Ed Dodson responding...
Rodney Shakespeare wrote (6/26):
 
Conventional economists like to claim that Say's Law is a natural law when it is better described as Say's Theorem.  I think it was Keynes who described the "Law" as a self-evident identity.  In practice, of course, (in the present unfree markets of neoclassical finance capitalism), supply does not create its own demand and so  the "Law" does not work. 
 
Ed Dodson here:
Among 20th century economics professors, one I recommend for clarity of writing is Harry Gunnison Brown. His book, *Economic Science and the Common Welfare* (first published in 1925) is as clear an exposition of how politics dictates economic outcomes as I have come across.
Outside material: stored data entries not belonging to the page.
First-principles data

## tetragonal Hf₀.₅Zr₀.₅O₂:Y,Nb (P42/nmc, 12.5% Y and 12.5% Nb relative to all cations), unstressed, disorder represented by a single Hf₁₂Zr₁₂Y₄Nb₄O₆₄ quasirandom cell
HSE06 on r2SCAN+rVV10 geometries results
remark: not checked against measurements
highest filled level relative to the polar Pca21 phase's (aligned at the anions): -0.11 eV
lowest empty level relative to the polar Pca21 phase's (aligned at the anions): 0.16 eV

## Al-doped HfO₂/SiO₂ bilayer on the Si(001) substrate, Al atom (bonded to 5 O at 1.80 to 2.06 Å; 1.7 Å into the amorphous HfO2 from the SiO2/HfO2 interface nearest the channel's upper face) in a stack
PBEsol ΔSCF on HSE06 geometries results
remark: atoms' shifts narrowly missed their lab check; one small model of the interface; a final state kept from drawing electrons into an empty level
core-level Al 2p binding energy (from the valence band maximum of Si, calibrated to one measured line): 75.45 eV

According to r2SCAN+rVV10 shifted to the HSE06 gap, Na2MgZnBi2 [Ibam] has a long-wavelength refractive index of 3.68, an ion-clamped dielectric constant of 13.5, a RI at 589 nm of 4.29, a double refraction at long wavelengths of 0.421, a birefringence Δn at 589 nm of 0.092 and a direct optical absorption onset E_onset at 1 μm⁻¹ of 0.71 eV.
According to r²SCAN, YBiO2F2 [P-4m2] has an electron effective mass for density of states calculations of 0.45 m_0, a 300 K effective density of conduction-band states N_C of 7.6e+18 per cm³, a splitting between the lowest and second-lowest conduction bands of 2.40 eV, an effective mass (holes) of 1.6 m_0, an effective hole mass for density of states calculations of 2.2 m_0 and an effective DOS N_v (T = 300 K) of 8.3e+19 per cm³.
According to HSE06, Cs2Ag3CeF12 [C2] has a maximum absolute site-projected moment within Ag spheres of 0.60 μB and a maximum absolute site-projected moment within F spheres of 0.17 μB.
At the r2SCAN+U+rVV10 level, Rb3TlMn2Br9 [P-3m1] shows a shortest Mn–Br bond length of 2.62 Å, a shortest Tl–Br bond length of 2.89 Å and a shortest Rb–Br bond length of 3.82 Å.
Crystal; System; Theory; Remark; Result
amorphous InGaZnO4 of low density (5.53 g/cm³); "O atom (neighbours Ga at 1.91 Å (which has 5 O), In at 2.22 Å (5 O), In at 2.24 Å (5 O), In at 2.26 Å (5 O); 2.45 Å from the defect) at an O vacancy holding one H (charge +1; as H on metal; the missing O was bonded to 3 In and 1 Ga; nearest metals Ga at 1.9 Å, In at 2.5 Å, In at 2.5 Å, In at 2.6 Å and Ga at 3.3 Å)"; r2SCAN ΔSCF; "not checked against measurements; a learned potential made the glass; without the cell's charged background, about 0.2 eV higher per unit of positive charge"; O 1s binding energy relative to the average for oxygen in the defect-free film 0.39 eV
surface of dried amorphous SiO2, with exposed Si atoms under strain and 1.4 free OH per square nanometre; O atom (bonded to C, and to Si of the surface) of intact adsorbed benzaldehyde, coverage 0.69 per nm²; PBEsol ΔSCF on r2SCAN+rVV10 geometries; "not checked against measurements; one small patch, and a learned potential made the glass; the surface is metastable, as it has a lower form; at best metastable, as a reacted form is lower"; core-level O 1s binding-energy shift (relative to O bonded to C in gaseous benzaldehyde) 1.86 eV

Task: estimate the r2SCAN+rVV10 result for a free-standing (110) film of 6 cation layers cut from tetragonal (P42/nmc) ZrO2 (indexed on a 3.6 × 3.6 × 5.2 Å cell, with 2 HF taken up on each face per 26 Å² cell) (remark: not checked against measurements).
Answer: surface energy (mean of both faces, relative to the crystal and free HF at 0 K) -1.00 J/m2, energy relative to the bulk monoclinic (P21/c) phase and free HF at 0 K -215.0 meV per cation, energy of the crystal that it was cut from relative to the bulk monoclinic (P21/c) phase 60.9 meV per cation and energy change from the bare film (per HF taken up, negative if favorable) -2.592 eV

Task: estimate the r2SCAN on r2SCAN+rVV10 geometries result for a free-standing (100) film of 8 cation layers cut from tetragonal (P42/nmc) HfO2 (indexed on a 3.6 × 3.6 × 5.2 Å cell, with 1 HF taken up on each face per 37 Å² cell) (remark: not checked against measurements; it may have no barrier to the lower form; only metastable).
Answer: surface energy (mean of both faces, relative to the crystal and free HF at 0 K) 0.47 J/m2 and energy relative to the bulk monoclinic (P21/c) phase and free HF at 0 K 282.4 meV per cation

Task: estimate the PBEsol on r2SCAN+rVV10 geometries result for an m-Hf$_{0.5}$Zr$_{0.5}$O$_2$ ($\bar{1}$01) slab in vacuum (P21/c, 8 cation layers) (Hf/Zr in alternate layers, double-sided adsorption, 3 H$_2$O per side, cell area 35 Å²) (remark: the same calculation in r2SCAN+rVV10 missed its lab check).
Answer: surface energy (mean of both faces, relative to the crystal and free H2O at 0 K) -0.37 J/m2 and energy change from the bare film (per H2O taken up, negative if favorable) -1.292 eV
Simulation summary

bond-cleaving attack of HF, accompanied by HCl, on the Si–N bond of the Si3N4 cluster model Si(NHSiH3)2F-NHSiH3 in water, with 3 extra water molecules treated explicitly, 1 mol L⁻¹ preassembled etchant, via an associative pathway by ωB97M-V/SMD//B3LYP-D4 (remark: this method missed its lab check; ωB97M-V's Si-N barriers are far below those from measured etch rates) => Δ‡G at 25 °C (greatest increase from the reactants or any preceding local minimum) 46.4 kJ mol⁻¹, log10(k_Eyring/s⁻¹) per bond at 25 °C with 1 mol/L pre-associated etchant 4.7
one Hf atom on free-standing pristine monolayer 1T-PtS2 by HSE06+rVV10 on r2SCAN+rVV10 geometries (remark: not checked against measurements) => through-sheet diffusion barrier from the deepest site 3.00 eV
a 5-atom Ni cluster on Mo(110), lowest heaped or upright form by r2SCAN+rVV10 => shortest intracluster Ni–Ni distance 2.28 Å, shortest bond length to surface Mo 2.37 Å, Σq_Bader over the cluster atoms -1.38 e, ms of the cluster (Hirshfeld, net) 1.1 μ_B, adhesion energy relative to the free cluster frozen in its supported geometry (positive = bound) 12.54 eV
single In atom on freestanding 1T-ZrS2 monolayer with one S vacancy in the top S layer, adsorbed from above by r2SCAN+rVV10 => In Bader charge 0.39 e, distance of closest approach between In and S atoms 2.89 Å, distance of closest approach between In and Zr atoms 3.56 Å
beta-silicon nitride, Si-site Y, charge 0, spin 1/2, about Cs symmetry, nucleus: N with 3 Si at 1.71 to 1.74 Å, 2.71 Å from the atom with the most spin, mean of 2 alike by PBEsol on HSE06 geometries => ¹⁴N isotropic hyperfine coupling constant 0.32 MHz, axial part b of the ¹⁴N hyperfine interaction (A∥ = a_iso + 2b) 1.92 MHz, ¹⁴N quadrupole coupling constant e²qQ/h -2.02 MHz, net unpaired spin inside the atomic Voronoi polyhedron 0.033 electrons
Ir(111) with a quarter monolayer of O adsorbed at fcc hollows in a (2×2) pattern, Si atom (bonded to 2 N and 2 C) of intact adsorbed SiMe2(NMe2)2, adsorbed at an areal density of 0.98/nm² by PBEsol ΔSCF on r2SCAN+rVV10 geometries (remark: its lab check passed, but had no case like this; the hole is probably overscreened in this small cell) => binding energy Eb of the silicon 2p3/2 level with respect to the Fermi energy after calibration to one experimental line 100.91 eV
amorphous mixed oxide of indium, gallium and zinc in the atomic proportions 3:1:2, O atom (bonded to 1 In, 1 Ga and 1 Zn; 2.38 Å from the defect) at an O vacancy holding two H (charge 0; as two H on metals; the missing O was bonded to 2 In, 1 Ga and 1 Zn; nearest metals In at 2.1 Å, In at 2.1 Å, Ga at 2.3 Å, Zn at 2.8 Å and Ga at 3.3 Å) by HSE06 on r2SCAN geometries (remark: such values missed their lab check; a learned potential made the glass; includes a lasting rearrangement of the glass) => C_Q (e²qQ/h) of ¹⁷O 5.70 MHz
free-standing (001) slab of polar orthorhombic (Pca21) HfO2 with 6 cation layers, biaxially strained by +3%, bare surfaces, polar axis [001], surface polarity assigned as cut by r2SCAN+rVV10 (remark: not checked against measurements; the film left that phase as it relaxed, and what it became depends on the search) => cation-plane spacing d(1–2), numbered inwards from the face at the positive end of the polarisation 2.176 Å, cation-plane spacing d(2–3), numbered inwards from the face at the positive end of the polarisation 2.773 Å, cation-plane spacing d(3–4), numbered inwards from the face at the positive end of the polarisation 2.222 Å, cation-plane spacing d(4–5), numbered inwards from the face at the positive end of the polarisation 2.773 Å, cation-plane spacing d(5–6), numbered inwards from the face at the positive end of the polarisation 2.176 Å
zincblende indium arsenide, In-site Hf, atoms exchanged with reservoirs of the pure elements by rev-vdW-DF2 with HSE06 band edges (remark: not checked against measurements) => energy of defect formation with the Fermi level at the gap centre -0.42 eV, ground-state defect charge for EF − EV = Eg/2 1 e
Si (silicon) (space group Fd-3m), ordered B-for-Si substitution (1 per 8 Si sites), charge-neutral Si7B cell with P-43m symmetry, sheared on the (111) plane in the [11-2] direction, remaining stresses relaxed to zero by r2SCAN => bond length d of the most stretched Si–Si pair at a shear strain of 17.5% 2.401 Å, bond length d of the most stretched Si–Si pair at a shear strain of 21% 2.415 Å, bond length d of the most stretched Si–Si pair at a shear strain of 24.5% 2.433 Å, bond length d of the most stretched Si–Si pair at a shear strain of 28% 2.456 Å, bond length d of the most stretched Si–Si pair at a shear strain of 31.5% 2.473 Å, bond length d of the most stretched Si–Si pair at a shear strain of 35% 2.528 Å
reaction 21/4 RhSi(s) + RhF6(g) → 5/4 Rh5Si3(s) + 3/2 SiF4(g) by r2SCAN+rVV10//rev-vdW-DF2 (remark: this method missed its lab check, putting depositions too far uphill) => electronic energy change of the reaction, ΔE -14.21 eV, ΔG at 200 °C with each gas at 1 bar -14.65 eV, ΔG at 300 °C with each gas at 1 bar -14.74 eV, ΔG at 400 °C with each gas at 1 bar -14.84 eV
Sn_Zn + H near the interface of amorphous Al2O3 on amorphous InGaZn4O7, 6.8 angstroms inside the InGaZn4O7 (amorphous) from interface 1 by TASK (remark: one site in one model; one charge is only metastable; the glass itself may hold the carrier; the same calculation in HSE06 missed its lab check) => +3/+2 trap level above the valence band edge of amorphous InGaZn4O7 2.43 eV
wurtzite GaN (space group P63mc), Cr on Ga's site, charge 0, spin 3/2, about C1 symmetry, nucleus: Ga with 4 N at 1.94 to 1.96 Å, 3.21 Å from the atom with the most spin by DD-PBE0 on HSE06 geometries => ⁶⁹Ga quadrupolar coupling constant CQ -3.26 MHz, net unpaired spin inside the atomic Voronoi polyhedron 0.007 electrons
ScSi (scandium monosilicide) (space group Cmcm), Si vacancy by RPBE + transition-state theory with r2SCAN vibrations (remark: the same calculation in r2SCAN missed its lab check on diffusion in compounds; a lower path may exist) => base-10 logarithm of the a-axis defect diffusivity in cm²/s at 300 °C -32.2
a-SiO2 with a surface OH coverage of 4.1 per nm², reaction O-[C3H9Si]* + Ru(acac)2(CO)2 → O-Ru(acac)(CO)2* + [C3H9Si]acac (Ru(acac)2(CO)2 = bis(acetylacetonato)dicarbonylruthenium) at a full inhibitor layer of (dimethylamino)trimethylsilane (bound by SiMe3(NMe2) + H* → SiC3H9* + C2H7N; 2.8 per nm²), less one molecule per cell,, 1.45 nm² surface unit cell by ωB97M-V//r2SCAN+rVV10 (remark: not checked against measurements; a higher saddle may lie on the way; crowded by its periodic images; one patch of a glass that a learned potential made; the slab has a lower form) => activation barrier from the adsorbed state 2.81 eV
gas-phase reaction SnH2 → Sn + H2 by PBE0-D3(BJ) (remark: not checked against measurements; spin-orbit coupling is treated only roughly) => reaction enthalpy at 298 K 60.4 kJ mol⁻¹, ΔS of reaction at T = 298 K and p = 1 bar 69 J/(mol K)
surface reaction SiH2I2_ads → SiH2I_ads + I_ads on single-crystal Cu(111) by harmonic transition-state theory on r2SCAN+rVV10//rev-vdW-DF2 (remark: the same calculation in rev-vdW-DF2 missed its lab check on barriers; an adsorbate has partly split; it probably has a faster way to split) => log10(kf/s⁻¹) at 200 °C 11.9, log10(kf/s⁻¹) at 300 °C 12.0, log10(kf/s⁻¹) at 400 °C 12.0
gas-to-solid reaction forming one WSi2(s) from WCl6(g) and 5 SiH4(g), with 3 SiCl2(g) and 10 H2(g) as by-products by optB88-vdW//rev-vdW-DF2 (remark: this method missed its lab check, putting depositions too far uphill) => electronic energy change of the reaction, ΔE 0.00 eV, ΔG at 200 °C with each gas at 1 bar -4.60 eV, ΔG at 300 °C with each gas at 1 bar -5.47 eV, ΔG at 400 °C with each gas at 1 bar -6.35 eV
wurtzite cadmium sulphide (space group P63mc), C in an interstitial position by r2SCAN+rVV10 with HSE06 band edges (remark: a lower state may be missing; a charge may not be stable; an unsure finite-size correction) => (4+/3+) defect level above the top of the valence band 0.16 eV, (4+/3+) defect level below the bottom of the conduction band 2.07 eV
gas-phase dissociation Al(nPr)Cl2 → AlCl2 + nPr by PBE0-D3(BJ)//ωB97X-D3(BJ) (remark: not checked against measurements) => 0 K bond dissociation energy 3.22 eV
reactant complex of the gas-phase oxidative addition RhCp(CO) + H2O → RhHCp(OH)(CO), singlet state by PBE0-D3(BJ)//ωB97X-D3(BJ) (remark: not checked against measurements) => H(298 K) − ΣH(free reactants, 298 K) -71.3 kJ mol⁻¹
a-InGaZnO4 (cooling rate 3 K/ps), Zn atom (neighbours O at 1.93, 1.99 and 2.00 Å; H at 1.66 Å; nearest metal Zn at 2.58 Å; 1.66 Å from the defect) at an O vacancy holding one H (charge -1; as H on metal; the missing O was bonded to 1 In, 1 Ga and 1 Zn; nearest metals In at 1.7 Å, Ga at 1.8 Å, Zn at 2.1 Å, Zn at 2.8 Å and Ga at 3.1 Å) by r2SCAN (remark: not checked against measurements; a learned potential made the glass; metals trap two of the electrons, and in HSE06 such forms are almost never as stable as charge +1; without the cell's charged background, about 0.2 eV higher per unit of positive charge; with the core hole its sign may differ) => initial-state chemical shift of the Zn 1s binding energy from its mean in the defect-free film 0.43 eV, ΔEB(Zn 1s, initial state) with respect to the same site in the defect-free cell 0.15 eV
regular Ga–O bond near the interface between amorphous InGaZn4O7 and amorphous HfO2 on top of it, 2.1 Å into the amorphous InGaZn4O7 from interface 1, total charge 0, reaction: Ga-O + H2 → Ga-H + H-O by r2SCAN (remark: one path at one site in one model; the products have a lower arrangement; not checked against measurements) => activation energy of the reverse reaction 0.32 eV, reaction energy -0.06 eV
bare W(110) surface, ordered monolayer of the carboxylic acid C7H6O2 (R-COOH → RCOO* + ½ H2, R = phenyl), Γ = 4.72 molecules nm⁻², 2/cell by optB88-vdW on rev-vdW-DF2 geometries (remark: not checked against measurements; noisy by about 0.05 eV) => surface work function prior to functionalisation 5.05 eV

Brown sets down for economists attempting to analyze and explain market dynamics the scope of investigation required:
 
    "Specialization necessitates exchange and exchange implies a rate or rates of exchange. Hence, a consideration of specialization and the division of labor leads to a consideration of the problem of value or price. We have to inquire, then, what forces determine the value of any one kind of goods in terms of other goods or what forces determine the value or price of any one kind of goods in terms of the medium of exchange, money."
 
 
 
Because of the conflict between a self-evident identity and reality, Say's Law (or rather, Theorem) has been the subject of great controversy for over 175 years.  And it will remain a subject of controversy while people have the fundamental misconception that labor creates most of the wealth.  Moreover,  it is remarkable that Say himself realised that "Say's Law" -- which was not original to Say but goes back at least to Adam Smith -- could not work in practice if the power of producing values is ascribed to labor alone (as Smith generally ascribes it).  See Binary Economics, pages 100-101 and 289 - 296.  
 
Ed Dodson here:
Brown ignores Say's Law in his presentation. His discussion of what occurs during the downturn of the business cycle. As Brown writes:
 
    "The psychology of the situation seems to be that each person hesitates to buy -- at existing prices -- lest he cannot sell at a profit. ...In any case a sufficient reduction of prices cannot but bring -- and that, soon, an increase of purchases. For it could not but become obvious, at some low level of prices, that further decline could not be expected. And the amount of potential purchasing power that people will hold indefinitely idle is not indefinitely large."
 
This does not mean, I conclude, that supply creates its own demand, only that in other than the most extraordinarily bleak circumstnaces, price will clear the market for most goods already produced. Once sold, however, the producer is likely to have experienced such a huge loss that further production -- even when the cost of labor and raw materials falls to allow for some profitability at current market clearing prices -- is curtailed. Thus, Say's Law (or Theorem) is subject to certain conditions and to certain types of goods (e.g., those least likely to loose functional utility sitting in a warehouse waiting for demand to recover).